According to Baltika, the beer market dropped in Russia by 7 percent in the first half of this year alone.

Baltika, the Russian unit of Denmark's Carlsberg, has suspended beer production at one of its breweries due to declining demand, it said Monday.

"This is connected with the end of the high summer season and the onset of autumn, when demand for the products is on the decline," Mairbek Sageyev, director of Baltika's Chelyabinsk brewery, said in an e-mailed statement.

"In addition, this factor was bolstered by a significant drop in the total beer market."

The brewery, east of Russia's Urals mountains is one of Baltika's 10 breweries. It has a production capacity of 4.2 million hectoliters per year and produces the licensed Tuborg brand as well as domestic brands such as Baltika.

Sageyev said the brewery would resume full operation once the market improved.

According to Baltika, the beer market dropped in Russia by 24 percent between 2008 and 2013 and an additional 7 percent in the first half of this year alone.

"The main reasons for the fall come from excessive and unnecessary state regulation of the brewing industry and a deteriorating macroeconomic situation in which consumer sentiment and economic prospects are highly uncertain," Sageyev said.

As part of a drive to curb drinking and promote a healthy lifestyle, Russian President Vladimir Putin ordered a ban on beer sales from street kiosks and time restrictions on when beer can be bought.

The stagnating Russian economy, which is expected to grow by only 0.5 percent in gross domestic product terms this year, down from an earlier official forecast of up to 3 percent, has put pressure on consumers' wallets.

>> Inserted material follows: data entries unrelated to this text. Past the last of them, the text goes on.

Ge 7.238 9.83 9.9
Ge -1.228 12.672 9.891
Ge 1.576 15.494 9.895
Ge -1.281 18.332 9.861
Ge -2.655 2.793 11.246
Ge 0.198 -0.127 11.281
Ge 3.017 2.719 11.312
Ge -5.508 5.553 11.298
Ge 0.141 5.571 11.286
Ge 5.844 5.556 11.308
Ge -8.339 8.44 11.257
Ge -2.689 8.396 11.306
Ge 3.016 8.443 11.264
Ge 8.665 8.394 11.302
Ge -5.579 11.244 11.284
Ge 0.196 11.223 11.287
Ge 5.775 11.245 11.285
Ge -2.656 14.145 11.25
Ge 3.015 14.072 11.307
Ge 0.14 16.923 11.285
Ge 1.592 7.01 12.637
Ge -4.152 12.748 12.574
Ge 7.203 12.75 12.572
Ge 1.591 18.361 12.635
Ge 1.626 1.256 12.721
Ge -1.254 4.164 12.741
Ge 4.423 4.151 12.745
Ge -4.121 6.975 12.724
Ge 7.238 6.979 12.732
Ge -1.217 9.802 12.694
Ge 10.137 9.801 12.681
Ge 1.628 12.612 12.72
Ge -1.254 15.518 12.741
Ge 4.422 15.506 12.732
Ge -6.978 9.842 12.762
Ge 4.379 9.847 12.771
Ge -2.725 11.321 13.887
Ge 8.633 11.319 13.875
Ge 0.218 2.691 14.083
Ge 2.962 5.608 14.095
Ge -5.578 8.375 14.141
Ge 0.24 8.377 14.136
Ge 0.218 14.044 14.082
Ge -5.499 14.07 14.148
Ge 5.852 14.077 14.137
Ge 2.966 16.96 14.088
Ge 0.237 19.735 14.126
Ge -2.682 5.606 14.155
Ge 5.773 8.381 14.157
Ge -2.68 16.955 14.161
Ge -8.363 11.24 14.279
Ge 2.997 11.245 14.289
Ge -4.051 9.871 15.306
Ge 7.311 9.894 15.318
Ge -1.291 12.613 15.369
Ge 10.062 12.606 15.36
Ge 1.613 4.128 15.499
Ge 1.618 15.481 15.49
Ge -4.102 4.17 15.551
Ge -1.184 6.965 15.558
Ge 4.272 7.034 15.62
Ge -4.097 15.52 15.562
Ge -1.18 18.324 15.551
Ge 4.271 18.388 15.613
Ge 1.559 9.784 15.725
Ge -6.836 12.623 15.651
Ge 4.54 12.636 15.664
Ge 1.551 21.132 15.721
Ge -2.195 8.952 16.557
Ge 9.164 8.954 16.557
Ge -0.466 10.776 16.716
Ge 10.887 10.779 16.719
Ge -2.432 2.869 16.769
Ge -2.408 14.242 16.786
Ge 3.329 3.044 16.914
Ge -0.031 5.255 16.898
Ge 5.639 5.462 16.877
Ge -5.328 11.136 16.902
Ge 6.106 11.215 16.945
Ge 3.333 14.405 16.913
Ge -0.011 16.627 16.886
Ge 5.638 16.818 16.873
O -1.273 4.071 17.307
Ge 2.967 8.418 17.277
O -1.258 15.455 17.309
Ge 2.948 19.755 17.278
O 4.489 4.258 17.503
O 4.479 15.629 17.507
H -4.433 11.984 17.804
H 0.559 5.628 18.239
O -4.949 6.412 18.167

In August, Carlsberg cut its 2014 profit guidance and said its Russian beer sales had tumbled by one-fifth in the second quarter. The 167-year-old Danish brewer relies on Russia for more than a third of its operating profit.

Carlsberg has been forced to operate most of its Russian units at reduced capacity for several months, though the company vowed in June to keep its Russian breweries running.